"completely decentralized" is a strong claim when depending on a network that relies on a canonical directory of relays (at least during client bootstrap?), unless I'm missing something.
This uses Tor's hidden services. The project page says each client makes 3 "random hops" and meet in the middle to create a secure tunnel. The communications never leave the Tor network so, I could be wrong, but I don't think traffic analysis applies here.
If by "cover traffic" you mean there are other users on the system then you are correct. If by "cover traffic" you mean internally generated traffic that can be used to obscure traffic between any two links (e.g. keep a fixed size bandwidth pipe full even when not in use) then you are incorrect. The former is of little value in thwarting traffic analysis and the latter is costly in terms of already limited system performance and imposes costs on participants that few are willing to bear.

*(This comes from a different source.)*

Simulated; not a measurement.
{"title": "Selective deposition: a molecule's loss from a full layer of AcOH [acetic acid] on hydroxylated monoclinic ZrO₂(-111), with 4.5 bridging OH per nm², by H₂ [hydrogen]", "notation": "A star marks what is bound to the surface. Where an atom or a bond is called the face's, it may be the layer's.", "scope": "Only a few sorts of loss were searched, and “the by-product” is whatever leaves the layer. No other isomer of what leaves was searched.", "series": [{"series": "Selective deposition: a molecule's loss from a layer of AcOH [acetic acid] on each surface, by H₂ [hydrogen]", "what_changes": "the surface"}, {"series": "Selective deposition: a molecule's loss from a layer of each inhibitor on hydroxylated monoclinic ZrO₂(-111), with 4.5 bridging OH per nm², by H₂ [hydrogen]", "what_changes": "the inhibitor"}, {"series": "Selective deposition: a molecule's loss from a layer of AcOH [acetic acid] on hydroxylated monoclinic ZrO₂(-111), with 4.5 bridging OH per nm², by each co-reactant", "what_changes": "the co-reactant"}], "method": {"slab": "The slab was cut from the bulk crystal, with 3 trilayers, of which the lowest is held. Water was split on it, at places that were sought with the learned potential PET-MAD and ranked in r²SCAN+rVV10. Its back has the same ending, which is held too. It carries a layer of C₂H₃O₂ from AcOH, held by O–Zr bonds, in place of some of the face's OH (AcOH + OH* → C₂H₃O₂* + H₂O), with 6 in the cell, or 4.5 per nm². Learned potentials proposed that packing, and it's full by our own criterion. For each sort of loss up to three molecules were tried, from the half that the potential finds better held (or the nearest pairs, for a disulfide), and the easiest is given. A weaker one may go sooner, and the last ones later. For this record DFT relaxed all but the 45 held atoms of the slab's 156 (Zr₃₆C₁₂H₂₄O₈₄), in a periodic cell of 11.97 by 12.18 Å at 114° (1.33 nm²) that is 30 Å high.", "dft": "Plane-wave PAW DFT, with a cutoff of 540 eV (around which the plane waves fade out), the Γ point alone, Gaussian smearing of 0.01 eV and a dipole correction. Each gas is one molecule in a box, at the same cutoff. Structures were converged on r²SCAN+rVV10's own forces, to 0.03 eV/Å unless a doubt says otherwise, by our optimiser, in which a learned potential only chooses the next point. Each energy is then a single point with a search for lower electronic states, magnetic ones included. The values in HSE06-D3(BJ), optB88-vdW, rev-vdW-DF2 and ωB97M-V are such single points on r²SCAN+rVV10's structures, and not those methods' own minima or saddles.", "search_for_poses": "The bound state is the lowest unreacted one that the searches for reactions met, so only places near the reacting sites were tried.", "search_for_reactions": "The sorts of reaction were chosen by rule, from the molecule's groups and the face's sites. Each was searched with the potential PET-MAD (PET-MAD-S 1.6, learned from r²SCAN without spin), with D3(BJ) added, from many docked starts at a few sites of each kind, by climbing from half-made bonds and by driving them. DFT followed the likeliest paths of the likeliest sorts, going by their tops and by how firmly their products are held. A product is its own path's, and a lower one may lie at another site. A saddle has a negative curvature in DFT, and was followed down on both sides. No barrier was searched for between the gas, the bound state and a path's own start. A lower path, or another reaction altogether, may exist.", "warnings": "The optimiser's points go through the program's interface for dynamics, which can warn of a trajectory's energy whenever the search jumps to an unrelated structure. A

Yes, it uses hidden services; I won't know x23ff...sds is you. However, the most plausible link between me and evgen is HN, so x23ff...sds appears on both of our contact lists, it's likely to be a HN user. More widespread analysis of contact lists can probably tell us who you are. (So you know evgen and me, but not RickRoll? That gives me a good idea of who you are...)

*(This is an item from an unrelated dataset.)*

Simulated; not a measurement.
{"formula": "La3Au4Zn4", "space_group": "Immm", "property": "Bader charges", "method": {"name": "r²SCAN, with Bader's analysis of the density", "program": "our DFT code", "known_error": "In our tests on over 100 crystals, our DFT code's and VASP's mean charges of an element differed by 0.01 e in the median, and by about 0.3 e at most, in perchlorates, where our DFT code's match a calculation with all the electrons."}, "notes": ["Sites are numbered by element in the order of the structure's list, and are given only where an element's atoms differ by 0.05 e or more.", "A Bader charge is not an oxidation state: in a salt it's usually smaller, and in an alloy it also counts how the atoms share the space.", "Our own script averages the atoms' charges, and gives any maximum of the density on a bond between two like atoms of a non-metal or metalloid to those atoms.", "Electrons between the atoms, as in an electride, count as an atom's unless the density has a maximum there.", "The values leave out spin–orbit coupling."], "values": {"mean_charges_e": {"La": 1.54, "Au": -1.26, "Zn": 0.1}, "charges_of_unlike_sites_e": {"La1": 1.59, "La2": 1.52, "Au1": -1.3, "Au2": -1.23}, "mean_basin_volumes_Å3": {"La": 22.2, "Au": 27.1, "Zn": 15.9}}, "structure": {"cell": {"a": 4.405, "b": 7.321, "c": 14.788}, "sites": [["La", "2a", 0, 0, 0], ["La", "4j", 0.5, 0, 0.3672], ["Au", "4h", 0, 0.197, 0.5], ["Au", "4i", 0, 0, 0.2158], ["Zn", "8l", 0, 0.314, 0.3294]], "relaxed_in": "r²SCAN", "starting_structure": "a calculated one from the Alexandria database"}, "ground_state": {"method": "r²SCAN", "program": "our DFT code", "energy_above_hull_meV_per_atom": 4, "magnetic_order": "none"}, "run_times": {"this_property": ["Our DFT code, r²SCAN single point with Bader charges (11 atoms, 432 k-points): 14 s on 16 vCPUs (AMD EPYC)."]}}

This is one reason why it'd be good to use different IDs for chatting with different people. Unfortunately, Tor wasn't designed to work that way, so you may need to run multiple clients or something similarly annoying to get this to work.
While I think tor and something like torchat is good in theory, its big negative in reality is that the speed makes it unusable most of the time. Not to mention if you are altruistic and plan to run a node, you also run the risk of the FBI knocking on your door for someone who used your (exit) node to upload their kitty porn (the exit is not encrypted).

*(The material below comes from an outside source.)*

-0.36}, {"member": "fluorinated α-Al₂O₃(0001), with 10.2 F per nm²", "note": "F* + HCl → Cl* + HF. It's on the prepared surface, which can rebuild to a lower form. Its own record lists a doubt.", "r²SCAN+rVV10": -0.45, "HSE06-D3(BJ)": -0.39, "rev-vdW-DF2": -0.33, "RPBE": 0.15, "ωB97M-V": -0.37}, {"member": "fluorinated α-Al₂O₃(0001), with 15.3 F per nm²", "note": "F* + HCl → Cl* + HF. Its own record lists a doubt.", "r²SCAN+rVV10": -0.14, "HSE06-D3(BJ)": -0.17, "rev-vdW-DF2": -0.12, "RPBE": 0.05, "ωB97M-V": -0.14}, {"member": "fluorinated β-Ga₂O₃(010), with 11.6 F per nm²", "note": "F* + HCl → Cl* + HF. It's on the prepared surface, which can rebuild to a lower form. Its own record lists a doubt. Its path starts with one bond already parted, for which no saddle was located.", "r²SCAN+rVV10": -0.73, "HSE06-D3(BJ)": -0.62, "rev-vdW-DF2": -0.59, "RPBE": -0.01, "ωB97M-V": -0.66}, {"member": "α-AlF₃(01-12) at its fivefold site", "note": "F* + HCl → Cl* + HF. Once the gas had left, the ligand moved to another atom. Its own record lists a doubt.", "r²SCAN+rVV10": -1.11, "HSE06-D3(BJ)": -0.99, "rev-vdW-DF2": -0.94, "RPBE": -0.37, "ωB97M-V": -0.96}, {"member": "α-AlF₃(01-12) at its sixfold site", "note": "F* + HCl → Cl* + HF. Its own record lists a doubt.", "r²SCAN+rVV10": -1.12, "HSE06-D3(BJ)": -0.99, "rev-vdW-DF2": -0.94, "RPBE": -0.37, "ωB97M-V": -0.96}, {"member": "α-AlF₃(01-12) with one added AlF₃ unit", "note": "F* + HCl → Cl* + HF. Its own record lists a doubt.", "r²SCAN+rVV10": -1.08, "HSE06-D3(BJ)": -0.96, "rev-vdW-DF2": -0.91, "RPBE": -0.35, "ωB97M-V": -0.91}, {"member": "α-AlF₃(11-20)", "note": "F* + HCl → Cl* + HF.", "r²SCAN+rVV10": -0.85, "HSE06-D3(BJ)": -0.76, "rev-vdW-DF2": -0.71, "RPBE": -0.25, "ωB97M-V": -0.73}, {"member": "α-cristobalite SiO₂(101) with 4.9 F per nm²", "note": "F* + HCl → Cl* + HF.", "r²SCAN+rVV10": -0.21, "CCSD(T) on a cluster": -0.19, "HSE06-D3(BJ)": -0.21, "rev-vdW-DF2": -0.17, "RPBE": 0.07, "ωB97M-V": -0.2}, {"member": "β-Si₃N₄(0001) with 6.0 F and 6.0 NH per nm²", "note": "F* + HCl → Cl* + HF. Its own record lists a doubt.", "r²SCAN+rVV10": -0.26, "CCSD(T) on a cluster": -0.26, "HSE06-D3(BJ)": -0.28, "rev-vdW-DF2": -0.22, "RPBE": 0.09, "ωB97M-V": -0.25}, {"member": "β-ZrF₄(-111)", "note": "F* + HCl → Cl* + HF.", "r²SCAN+rVV10": -0.41, "HSE06-D3(BJ)": -0.39, "rev-vdW-DF2": -0.33, "RPBE": 0.11, "ωB97M-V": -0.39}, {"member": "β-ZrF₄(100)", "note": "F* + HCl → Cl* + HF. Its own record lists a doubt.", "r²SCAN+rVV10": -0.66, "HSE06-D3(BJ)": -0.56, "rev-vdW-DF2": -0.48, "RPBE": 0.2, "ωB97M-V": -0.6}, {"member": "β-ZrF₄(100) with one added ZrF₄ unit", "note": "F* + HCl → Cl* + HF. Its own record lists a doubt.", "r²SCAN+rVV10": -0.58, "HSE06-D3(BJ)": -0.54, "rev-vdW-DF2": -0.47, "RPBE": -0.07, "ωB97M-V": -0.48}], "agreement": {"margin": 0.03, "all methods but RPBE and CCSD(T) on a cluster": {"on_each_member's_sign": {"agree": 28, "disagree": 0}, "on_each_pair's_order": {"agree": 314, "disagree": 9, "too_close_to_tell": 55}}, "all methods": {"on_each_member's_sign": {"agree": 12, "disagree": 15, "too_close_to_tell": 1}, "on_each_pair's_order": {"agree": 234, "disagree": 84, "too_close_to_tell": 60}}, "HSE06-D3(BJ) against r²SCAN+rVV10": {"on_each_member's_sign": {"agree": 28, "disagree": 0}, "on_each_pair's_order": {"agree": 328, "disagree": 3, "too_close_to_tell": 47}, "mean_difference": 0.0471, "mean_absolute_difference_as_percent_of_the_mean_size": 10.1, "mean_absolute_difference_in_changes_between_members_as_percent_of_their_mean_size": 20.7}, "rev-vdW-DF2 against r²SCAN+rVV10": {"on_each_member's_sign": {"agree": 28, "disagree": 0}, "on_each_pair's_order": {"agree": 325, "disagree": 1, "too_close_to_tell": 52}, "mean_difference": 0.115, "mean_absolute_difference_as_percent_of_the_mean_size": 19.8, "mean_absolute_difference_in_changes_between_members_as_percent_of_their_mean_size": 19.2}, "ωB97M-V against r²SCAN+rVV10": {"on_each_member's_sign": {"agree": 28, "disagree": 0}, "on_each_pair's_order": {"agree": 335, "disagree": 2, "too_close_to_tell": 41}, "mean_difference": 0.0721, "mean_absolute_difference_as_percent_of_the_mean_size": 12.4, "mean_absolute_difference_in_changes_between_members_as_percent_of_their_mean_size": 18.9}, "RPBE against r²SCAN+rVV10": {"on_each_member's_sign": {"agree": 12, "disagree": 15, "too_close_to_tell": 1}, "on_each_pair's_order": {"agree": 242, "disagree": 75, "too_close_to_tell": 61}, "mean_difference": 0.57, "mean_absolute_difference_as_percent_of_the_mean_size": 98.0, "mean_absolute_difference_in_changes_between_members_as_percent_of_their_mean_size": 66.2}, "CCSD(T) on a cluster against r²SCAN+rVV10": {"on_each_member's_sign": {"agree": 3, "disagree": 0}, "on_each_pair's_order": {"agree": 2, "disagree": 0, "too_close_to_tell": 1}, "mean_difference": 0.0133, "mean_absolute_difference_as_percent_of_the_mean_size": 5.3, "mean_absolute_difference_in_changes_between_members_as_percent_of_their_mean_size": 25.0}}}]}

And if you do run that exit node, you can sniff what people are doing (so there goes the anon part).
Tor was pretty bad for web browsing - latency and pages requiring multiple resources meant that pages took forever to render. But how much is being transfered or rendered with chat? Not very much. IRC is usable even over atrocious connections. I rather imagine that textual chat over Tor would work fine.
and I say this as someone who ran a Tor relay on his Xbox to get 1 hop out of the way
http://www.cypherpunks.ca/otr/
It would limit some kind of traffic analysis.